A new Pew Research Center survey suggests 87 percent of Russians have “some or a lot of confidence” in his handling of global issues.
However, the positive perception of Putin’s handling of relations with the U.S. has recently dropped. A total of 85 percent had positive view of his dealings with the U.S. in 2015, when Barack Obama was president. But now that Trump is in the White House, the figure now stands at 73 percent, according to Pew.
Pew found that the most important domestic issue for Russians is the economy. However, the country is almost completely divided in its view of it: 46 percent described the economic situation as “good” while 49 percent said it is “bad.”
Asked by Pew about nine issues, “rising prices” topped the list cited as a “very big problem” at 71 percent, with the perception of corrupt political leaders coming in second — at 58 percent.
Russians also seem to be becoming less nostalgic about the Soviet era.
While Putin has bemoaned the collapse of the Soviet Union as “the greatest geopolitical catastrophe of the century," most Russians seem to be moving on.
Compared to 2015, the share of respondents who view the end of the Soviet as a “good thing” has nearly doubled, jumping from 17 percent to 31 percent today.
And while Putin has shown disdain for NATO and recently suggested that it is an outdated military alliance during a recent panel discussion moderated by NBC News’ Megyn Kelly, fewer Russians view it as a major threat — 41 percent, compared to the 50 percent who held that view in 2015.

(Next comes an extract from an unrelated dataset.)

With DFT-LDA, we obtain for FeCo2PdN [P2/m] a density of electronic states g(E) within roughly 0.4 eV on either side of the Fermi level of 1.079 states/eV per atom, a spin polarization around the Fermi energy of -45.75 % and a maximum site-projected spin moment of 2.505 Bohr magnetons. Calculations on a silicon-on-oxygen substitution in modified-fluorite RuO2 (doped with 3.12% silicon) with HISS yield a density of electronic states g(E) within roughly 0.4 eV on either side of the Fermi level of 0.193 states/eV per atom. With r2SCAN meta-GGA, we obtain for Sb8Te3 [C2/m] a density of electronic states g(E) within roughly 0.4 eV on either side of the Fermi level of 0.157 states/eV per atom. Calculations on a ruthenium-on-silver substitution in Ti2Ag [I4/mmm] (site fraction 1/9) with HSE06 hybrid DFT yield a density of electronic states g(E) within roughly 0.4 eV on either side of the Fermi level of 0.397 states/eV per atom. With r²SCAN+rVV10, we obtain for Sr2Au2Sn [C2/m] a density of electronic states g(E) within roughly 0.4 eV on either side of the Fermi level of 0.295 states/eV per atom. With r²SCAN+rVV10, we obtain for neutral antisite boron on the iron sublattice in Ti2FeRh5B2 [P4/mbm] (supercell size: 40 atoms) a density of electronic states g(E) within roughly 0.4 eV on either side of the Fermi level of 0.599 states/eV per atom, a spin polarization around the Fermi energy of -33.14 %, a net μ_spin per cell of 9.713 Bohr magnetons and a maximum site-projected spin moment of 3.457 Bohr magnetons. Calculations on Sn3Si11C2 [P3m1] with r²SCAN+SOC yield a density of electronic states g(E) within roughly 0.4 eV on either side of the Fermi level of 0.114 states/eV per atom. With DFT (PBEsol), we obtain for HfNb3V2N6 [P3m1] a density of electronic states g(E) within roughly 0.4 eV on either side of the Fermi level of 0.338 states/eV per atom. With HSE06+D3(BJ), we obtain for Ga3Bi2SbSe6Te3 [P31m] a density of electronic states g(E) within roughly 0.4 eV on either side of the Fermi level of 0.045 states/eV per atom. With DFT (PBEsol), we obtain for Au2Al [Fmmm] a density of electronic states g(E) within roughly 0.4 eV on either side of the Fermi level of 0.231 states/eV per atom. With HSE06+D3(BJ), we obtain for the neutral sulfur vacancy (site 3 of 6) in MoVS3Se [P3m1] (supercell size: 36 atoms) (remark: doubtful: the run may have ended in a false, metastable or unconverged electronic or spin state) a density of electronic states g(E) within roughly 0.4 eV on either side of the Fermi level of 0.063 states/eV per atom, a spin polarization around the Fermi energy of -22.64 %, a net μ_spin per cell of 4.287 Bohr magnetons and a maximum site-projected spin moment of 1.148 Bohr magnetons. With DFT (PBEsol), we obtain for a phosphorus-on-tellurium substitution (next to 1 Ag and 3 Pt) in Pt3Ag3Te8 [R-3m] (site fraction 1/16) a density of electronic states g(E) within roughly 0.4 eV on either side of the Fermi level of 0.515 states/eV per atom. With HSE06 hybrid DFT, we obtain for a lead-on-ruthenium substitution in Ru2B3 [P6_3/mmc] (site fraction 1/16) a density of electronic states g(E) within roughly 0.4 eV on either side of the Fermi level of 0.151 states/eV per atom. With optPBE-vdW, we obtain for a nitrogen-on-phosphorus substitution (6-fold site) in monoclinic WP2 (site fraction 1/24) a density of electronic states g(E) within roughly 0.4 eV on either side of the Fermi level of 0.346 states/eV per atom. With DFT-LDA, we obtain for YGe2 [Fddd] a density of electronic states g(E) within roughly 0.4 eV on either side of the Fermi level of 0.359 states/eV per atom. Calculations on Zn2Ag3 [C2/m] with r2SCAN meta-GGA yield a density of electronic states g(E) within roughly 0.4 eV on either side of the Fermi level of 0.242 states/eV per atom.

The results of the Pew survey are based on face-to-face interviews conducted with 1,002 Russians from Feb. 18 to April 3, and had a margin of error of 4 percentage points.
Putin's approval rating reached an all-time high of nearly 90 percent in Oct. 2015, according to a nationwide poll released by state-run VTsIOM. That came just months after Moscow annexed Ukraine's Crimea peninsula and upped its engagement in the conflict in Syria.
Part of the president's popularity can be attributed to the daily diet of nationalistic, pro-Kremlin, pro-Putin, anti-Western news delivered to Russians through the largely state-controlled media.
Since the early 2000s, Putin has consolidated control of the media and today the leading television networks — the main source of information for Russians — are either directly run by the state or owned by companies with close links to the Kremlin.
However, Russia does have a small number of independent media outlets that offer alternative view points.
Just last week thousands of people took to the streets across Russia to protest corruption as part of opposition leader Alexei Navalny's long-shot drive to unseat Putin at the ballot box next year. The protests were the second wave of large scale anti-Kremlin demonstrations this year — the first in March resulted in more 1,000 arrests, putting rare domestic pressure on Putin.